The problem is that in many cases shift register implementation is suboptimal. It only allows the calculation of one bit every clock. If a design has 32-bit wide datapath, meaning that every clock CRC module has to calculate CRC on 32-bit of data, this scheme will not work. Somehow this serial shift register implementation has to be converted into a parallel N-bit wide circuit, where N is the design datapath width, so that every clock N bits are processed.

I started researching the available literature on parallel CRC calculation methods and found only a handful of papers ([2], [3]) that deal with this issue. Most sources are academic and focus on the theoretical aspect of the problem. They are too impractical to implement in software or hardware for a quick code generation.

I came up with the following scheme that I’ve used to build an online Parallel CRC Generator tool. Here is a description of the steps in which I make use USB CRC5 mentioned above.    crc5-parallel

(1) Let’s denote N=data width, M=CRC width. For example, if we want to generate parallel USB CRC5 for 4-bit datapath, N=4, M=5.

(2) Implement serial CRC generator routine using given polynomial or hex notation. It’s easy to do in any programming language or script: C, Java, Perl, Verilog, etc.

(3) Parallel CRC implementation is a function of N-bit data input as well as M-bit current state CRC, as shown in the above figure. We’re going to build two matrices: Mout (next state CRC) as a function of Min(current state CRC) when N=0 and Mout as a function of Nin when M=0.

(4) Using the routine from (2) calculate CRC for the N values when Min=0. Each value is one-hot encoded, that is there is only one bit set. For N=4 the values are 0x1, 0x2, 0x4, 0x8.  Mout = F(Nin,Min=0)

(5) Build NxM matrix, Each row contains the results from (3) in increasing order. For example, 1’st row contains the result of input=0x1, 2’nd row is input=0x2, etc. The output is M-bit wide, which the desired CRC width. Here is the matrix for USB CRC5 with N=4.

matrix1

(6) Each column in this matrix, and that’s the interesting part, represents an output bit Mout[i] as a function of Nin.

(7) Using the routine from (3) calculate CRC for the M values when Nin=0. Each value is one-hot encoded, that is there is only one bit set. For M=5 the values are 0x1, 0x2, 0x4, 0x8, 0x10.  Mout = F(Nin=0,Min)
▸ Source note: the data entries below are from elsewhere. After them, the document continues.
ML estimates for materials that may not exist (not simulated directly)

Ta2SnGe (P21/m, no. 11) / ML-r2SCAN / maximum Drude plasma frequency: 3.13 eV
La4ZnAsO2 (P2/m) / ML-r²SCAN+rVV10 / maximum Drude plasma frequency: 2.58 eV
Ni47Ge16As (I4/mmm, no. 139) / ML-r2SCAN / maximum Drude plasma frequency: 2.60 eV
Hf3Co2RhAl3 (P-62m, no. 189) / ML-r2SCAN / maximum Drude plasma frequency: 3.98 eV
LaNi2RhB2 (Cmmm) / ML-r2SCAN / maximum Drude plasma frequency: 4.79 eV
Cu2TaO3 (P1, no. 1) / ML-r2SCAN / maximum Drude plasma frequency: 1.74 eV
Pt12Zn3Ge (P4/mmm, no. 123) / ML-r2SCAN / maximum Drude plasma frequency: 4.72 eV
Eu2ZnSi3 (Fmmm, no. 69) / ML-r2SCAN / maximum Drude plasma frequency: 2.45 eV
V3TcMo4 (P4/mmm, no. 123) / ML-r2SCAN / maximum Drude plasma frequency: 6.85 eV
Rh3In2Se2 (R-3m) / ML-r2SCAN / maximum Drude plasma frequency: 3.20 eV
La2AgAu4Ge3 (P-4m2, no. 115) / ML-r2SCAN / maximum Drude plasma frequency: 4.34 eV
Pt6MgFe2 (C2/m, no. 12) / ML-r2SCAN / maximum Drude plasma frequency: 4.63 eV
MgGa2Ge3 (C2/m, no. 12) / ML-r2SCAN / maximum Drude plasma frequency: 4.33 eV
Ba3Rh7Ir2 (R-3m, no. 166) / ML-r2SCAN / maximum Drude plasma frequency: 3.44 eV
Al2Zn10Ga9Si2Ni7 (Amm2, no. 38) / ML-r2SCAN / maximum Drude plasma frequency: 5.73 eV
Zr4PdSi (P4/mcc, no. 124) / ML-r2SCAN / maximum Drude plasma frequency: 3.14 eV
Mg6Sc9Ag8Au4 (Cmmm) / ML-r2SCAN / maximum Drude plasma frequency: 3.86 eV
Zn3CoMo3Ir2 (Cmmm, no. 65) / ML-r2SCAN / maximum Drude plasma frequency: 3.98 eV
LaCo2RhB2 (Cmmm, no. 65) / ML-r2SCAN / maximum Drude plasma frequency: 4.04 eV
BaMn2Ru4O11 (C2/c) / ML-r²SCAN+U / maximum Drude plasma frequency: 1.30 eV
Y6ZnIn5 (Cmmm, no. 65) / ML-r2SCAN / maximum Drude plasma frequency: 3.22 eV
LaFe2SnIr6Pd (Pm, no. 6) / ML-r2SCAN / maximum Drude plasma frequency: 3.23 eV
Ba3Ta2Ga3Sb3 (P6/mmm, no. 191) / ML-r2SCAN / maximum Drude plasma frequency: 2.52 eV
Sr2AlZnIrPt (P21, no. 4) / ML-r2SCAN / maximum Drude plasma frequency: 3.63 eV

Estimates, from a fitted model

ML-estimated thermal conductivity k [W/(m K)]:
Li2Tm2Ta2O9 is 2.64
MnN2 is 15.5
SmNi4As2 is 8.9
Cs5IO6 is 0.62
K4Tl2AgOs2Br15 is 0.360
CrIO is 5.8
SrAg2SnSe4 is 0.494
FeClS is 4.95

(8) Build MxM matrix, Each row contains the results from (7) in increasing order. Here is the matrix for USB CRC5 with N=4

matrix2(9) Now, build an equation for each Mout[i] bit: all Nin[j] and Min[k] bits in column [i] participate in the equation. The participating inputs are XORed together.

Mout[0] = Min[1]^Min[4]^Nin[0]^Nin[3]

Mout[1] = Min[2]^Nin[1]

Mout[2] = Min[1]^Min[3]^Min[4]^Nin[0]^Nin[2]^Nin[3]
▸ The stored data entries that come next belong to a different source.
crystal; space group; system; theory; remark; ionization potential (IP) [eV]
Nd4Si3S12 (11-26) surface; R3c, no. 161; from the bulk band edges; ML-HSE06; 4f levels left out; 6.72
MgBi2F8 (110) surface; C2/m, no. 12; from the bulk band edges; ML-HSE06; -; 8.35
Cs2NpB2O7 (20-1) surface; C2/c, no. 15; from the bulk band edges; ML-r2SCAN; -; 5.03
Al2AsP (001) surface; I-42d, no. 122; from the bulk band edges; ML-r2SCAN; -; 5.75
triclinic CaGe2O5 (011) surface; -; from the bulk band edges; ML-HSE06; -; 7.86
C14F8ZnS5 (11-1) surface; C2/c, no. 15; from the bulk band edges; ML-r2SCAN+rVV10; -; 5.89
B2S3; Cc; (010) surface, from the bulk band edges; ML-HSE06; -; 6.37
MgBrCl (101) surface; P21/m, no. 11; from the bulk band edges; ML-HSE06; -; 8.42
ScCo3Se6; C2/m; (10-1) surface, from the bulk band edges; ML-r2SCAN+U; -; 5.36
SrCa7Mn5Ti3O22 (102) surface; P1, no. 1; from the bulk band edges; ML-r2SCAN+U; -; 4.30
SnGeS2 (100) surface; Cmcm, no. 63; from the bulk band edges; ML-HSE06; -; 4.93
GaGeO3 (10-11) surface; P-31m, no. 162; from the bulk band edges; ML-HSE06; -; 7.55
TlBiF4 (110) surface; P213, no. 198; from the bulk band edges; ML-HSE06; -; 7.17
Cu2BeSiSe4; I-42m; (102) surface, from the bulk band edges; ML-r2SCAN; -; 5.14
GaS2 (010) surface; P-1, no. 2; from the bulk band edges; ML-HSE06; -; 6.01
Na3CoF6 (11-1) surface; P21/c, no. 14; from the bulk band edges; ML-r2SCAN+rVV10; -; 7.23
HfOS (100) surface; P4/nmm, no. 129; from the bulk band edges; ML-HSE06; -; 6.28
Be7SiN6 (111) surface; P-4m2, no. 115; from the bulk band edges; ML-HSE06; -; 5.73
BaSrSi (001) surface; Pnma, no. 62; from the bulk band edges; ML-HSE06; -; 2.17
Sr3Al2N4 (010) surface; Pnma, no. 62; from the bulk band edges; ML-HSE06; -; 2.55
Bi2SiSe5 (110) surface; Cmc21, no. 36; from the bulk band edges; ML-r2SCAN+rVV10; -; 5.43
CuSiF6; P-1; (010) surface, from the bulk band edges; ML-r2SCAN; -; 8.70
NbON; P21/c; (10-2) surface, from the bulk band edges; ML-r2SCAN; -; 6.83
Rb2HfSeS2 (131) surface; Cmcm, no. 63; from the bulk band edges; ML-HSE06; -; 4.78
a-Ga–In–S (79 at.% Ga, 8 at.% In and 13 at.% S) was studied in ML-r2SCAN with HSE06's shift (remark: a learned potential made the glass; this method failed a lab check), where its estimated Tauc band gap equals 0.86 eV.
Within ML-r2SCAN, amorphous scandium yttrium gallium oxide (Y/(Sc+Y+Ga) = 0.33, Ga/(Sc+Y+Ga) = 0.27) (remark: a learned potential made the glass) is found to have an estimated E_g including tail states of 3.92 eV.
Within ML-r2SCAN, an amorphous SiO2/HfO2 stack with an oxide layer whose cations are 50% barium and 50% lutetium at a combined areal density of 10.9×10¹⁴ cm⁻² (remark: a learned potential made the glass; this method failed a lab check; the HfO2 is largely crystalline) is found to have a threshold-voltage change (ΔV_TH) of -0.869 V.
Within ML-r2SCAN+rVV10 with HSE06 band edges, a LaAlO3(110) (Pm-3m)/GaAs(100) (F-43m) heterostructure is found to have a valence band step from GaAs to LaAlO3 of -3.62 eV.
A (10-12)-oriented surface of trigonal In3Na2ScTe6 [P-3m1] was studied in ML-RPBE, where its OH adsorption energy using the revised PBE functional of Hammer, Hansen and Nørskov equals -0.08 eV.
monoclinic C14H9Cl3Te3 [P21] was studied in ML-r2SCAN+rVV10, where its electron effective mass m* equals 2.9 m_e.
an YAg(100) (Pm-3m)/CdSe(10-10) (P63mc) stack was studied in ML-r2SCAN+rVV10 (remark: this method failed a lab check), where its work of separation W_sep equals 2.00 J/m2.
Within ML-r2SCAN, cubic Cu4PtRh [F-43m] is found to have a formation energy per atom of -0.02 eV per atom.
Within ML-r2SCAN on a learned potential's paths, Ta_i migration in monoclinic C27SmTa26 [Cm] (path: the easiest) is found to have an activation energy for migration of 1.26 eV.
Within ML-r2SCAN+rVV10 with HSE06 band edges, Zn_S in hexagonal zinc(II) sulfide [P63mc] (growth conditions most conducive to defect formation) (remark: further charges may be stable) is found to have a formation energy ΔE_f with the Fermi level at the center of the bandgap of 2.88 eV.
S_i in orthorhombic CuNaS2 [Cccm] was studied in ML-r2SCAN with HSE06 band edges (remark: further charges may be stable), where its charge-state transition level (+/0) referenced to the VBM equals 0.46 eV.
Ca5MgCd4O10 [C2/m] was studied in ML-r2SCAN+rVV10 and HSE06, where its high-frequency dielectric constant ε_∞ equals 3.92.
Within an ML model of a dielectric-dependent hybrid + spin-orbit coupling, LaGa0.5Sc0.5O3/Ba0.5Sr0.5HfO3 on LaGa0.5Sc0.5O3(001) (remark: this method failed a lab check) is found to have a conduction band step from LaGa0.5Sc0.5O3 to Ba0.5Sr0.5HfO3 of -1.09 eV.
Within ML-r2SCAN, a-Si-La-O-N (cation ratio Si:La = 87:13, N/(N+O) = 0.29) (remark: a learned potential made the glass) is found to have a dielectric constant κ (static) of 7.7.
orthorhombic F10Mg4Sn2 [Imm2] was studied in ML-r2SCAN, where its shear modulus G equals 24.0 GPa.
Within ML-PBEsol, monoclinic As8Ba3O32PbZr4 [C2] is found to have a bulk elastic modulus of 53 GPa.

Mout[3] = Min[2]^Min[4]^Nin[1]^Nin[3]

Mout[4] = Min[0]^Min[3]^Nin[2]

That is our parallel CRC.

I presume since the invention of the CRC algorithm more than 40 years ago, somebody has already came up with this approach. I just coulnd’t find it and “reinvented the wheel”.

Keep me posted if the CRC Generation tool works for you, or you need more clarifications on the algorithm.
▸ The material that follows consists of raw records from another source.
Properties predicted by machine learning for possibly hypothetical materials.

According to ML-r²SCAN+rVV10 with HSE06 band edges, Ibam Ti6Ge5(110) on Pm-3m BaZrO3(100) (remark: this method failed a lab check) has an n-type Schottky barrier height of 0.98 eV.
At the ML-r²SCAN+rVV10 with HSE06 band edges level, a tetragonal HfSiS(001) contact to orthorhombic BaSi₂O₅(100) (remark: this method failed a lab check) shows an n-type Schottky barrier height of 5.03 eV.
According to ML-r²SCAN+rVV10 with HSE06 band edges, a cubic LaRu₂(100) contact to cubic SrTiO₃(100) (remark: this method failed a lab check) has an n-type Schottky barrier height of 0.23 eV.
At the ML-r²SCAN+rVV10 with HSE06 band edges level, a fcc Al(100) contact to tetragonal ZrO₂(100), lattice match 2 (remark: this method failed a lab check) shows an n-type Schottky barrier height of 1.00 eV.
crystal; symmetry; method; hyperbolic bandwidth [eV]
CeHoPu8Co6; I4mm; ML-r²SCAN; 0.000
Ca3Sc3Al2Ag8Pd; Cm; ML-r²SCAN; 0.000
Sr2Pd4NiSn3; P-4m2; ML-r²SCAN; 0.000
HfTa2B2; Immm; ML-r²SCAN; 0.000
BaIn2Bi; Cmcm; ML-r²SCAN; 0.000
LaSnPd6; P4/mmm; ML-r²SCAN; 0.000
Ca2NiPtZn; P2_1/m; ML-r²SCAN; 0.000
CaTaPt8Ga2; P6/mmm; ML-r²SCAN; 0.000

| Formula | Space group | Case | Method | Remark | Result |
|---|---|---|---|---|---|
| CsCr6Ge5Te18 | P-3m1 | - | ML-r2SCAN+rVV10 | - | shear modulus μ 12.4 GPa |
| β-Al1.25In0.5Ga0.25O3/β-Al0.25In0.25Ga1.5O3 on β-AlGaO3(−201) | - | - | an ML model of a dielectric-dependent hybrid with spin–orbit coupling | this method failed a lab check | conduction band discontinuity ΔE_c (positive if higher in β-Al0.25In0.25Ga1.5O3) -0.47 eV |
| GdTaO4 (11-1) [P2/c] deposited on BaTe2 (101) [I4/mcm] | - | - | ML-r2SCAN+rVV10 with HSE06 band edges | 4f levels left out | valence band discontinuity ΔE_v (positive if higher in GdTaO4) -3.51 eV |
| TcZr gate electrode on Al2O3 | - | - | ML-r2SCAN meta-GGA | a learned potential made the glass | rigid work of separation 3.11 J/m2 |
| amorphous Si59In41 oxide | - | - | ML-r2SCAN meta-GGA | a learned potential made the glass | static dielectric constant 8.0 |
| Sb3O3W | R-3 | - | ML-r2SCAN meta-GGA | - | shear modulus μ 20.4 GPa |
| Te0.52As0.24Ga0.15Ca0.09 glass | - | - | ML-r2SCAN+rVV10 | a learned potential made the glass | energy of formation ΔE_f -0.22 eV/atom |
| Cu6Te9As2P5 | P1 | - | ML-r2SCAN+rVV10 | - | estimated band gap E_g 0.00 eV |
| Mg2Zr2Ti3 | R-3m | - | ML-r2SCAN meta-GGA | - | bulk modulus B 71 GPa |
| amorphous SiO2/HfO2 with an oxide layer of 75% Ca and 25% Gd | - | - | ML-r2SCAN meta-GGA | a learned potential made the glass; this method failed a lab check; the HfO2 is largely crystalline | threshold-voltage change (ΔV_TH) -0.781 V |
| amorphous Si47B32Y21 oxide | - | - | ML-r2SCAN+rVV10 | a learned potential made the glass | tensile modulus 64 GPa |
| Au5O(BO3) | C2/c | - | ML-r2SCAN meta-GGA | - | conduction-band effective mass 0.76 mₑ |
| IrSn2/BAs (001) metal-semiconductor junction | - | - | ML-r2SCAN meta-GGA | - | interfacial energy σ 0.89 J/m2 |
| β-Al0.25In0.5Ga1.25O3/β-Al0.5In0.5GaO3 heterojunction (substrate: β-Al0.25Ga1.75O3(010)) | - | - | an ML model of a dielectric-dependent hybrid with spin–orbit coupling | this method failed a lab check | valence band discontinuity ΔE_v (positive if higher in β-Al0.25In0.5Ga1.25O3) -0.07 eV |
| NaGa(SeS4)2 | C2/m | - | ML-r2SCAN meta-GGA | - | hole effective mass m_p* 1.23 mₑ |
| Ba24Sb5Pd5Au2 | P4/mmm | barium diffusing interstitially, path: the easiest | ML-r2SCAN+rVV10 on a learned potential's paths | - | activation energy for migration 0.40 eV |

[September 29th, 2010] Users frequently ask why their implementation of serial CRC doesn’t match the generated parallel CRC with the same polynomial. There are few reasons for that:
– bit order into serial CRC isn’t the same as how the data is fed into the parallel CRC
– input data bits are inverted
– LFSR is not initialized the same way. A lot of protocols initialize it with F-s, and that’s what is done in the parallel CRC.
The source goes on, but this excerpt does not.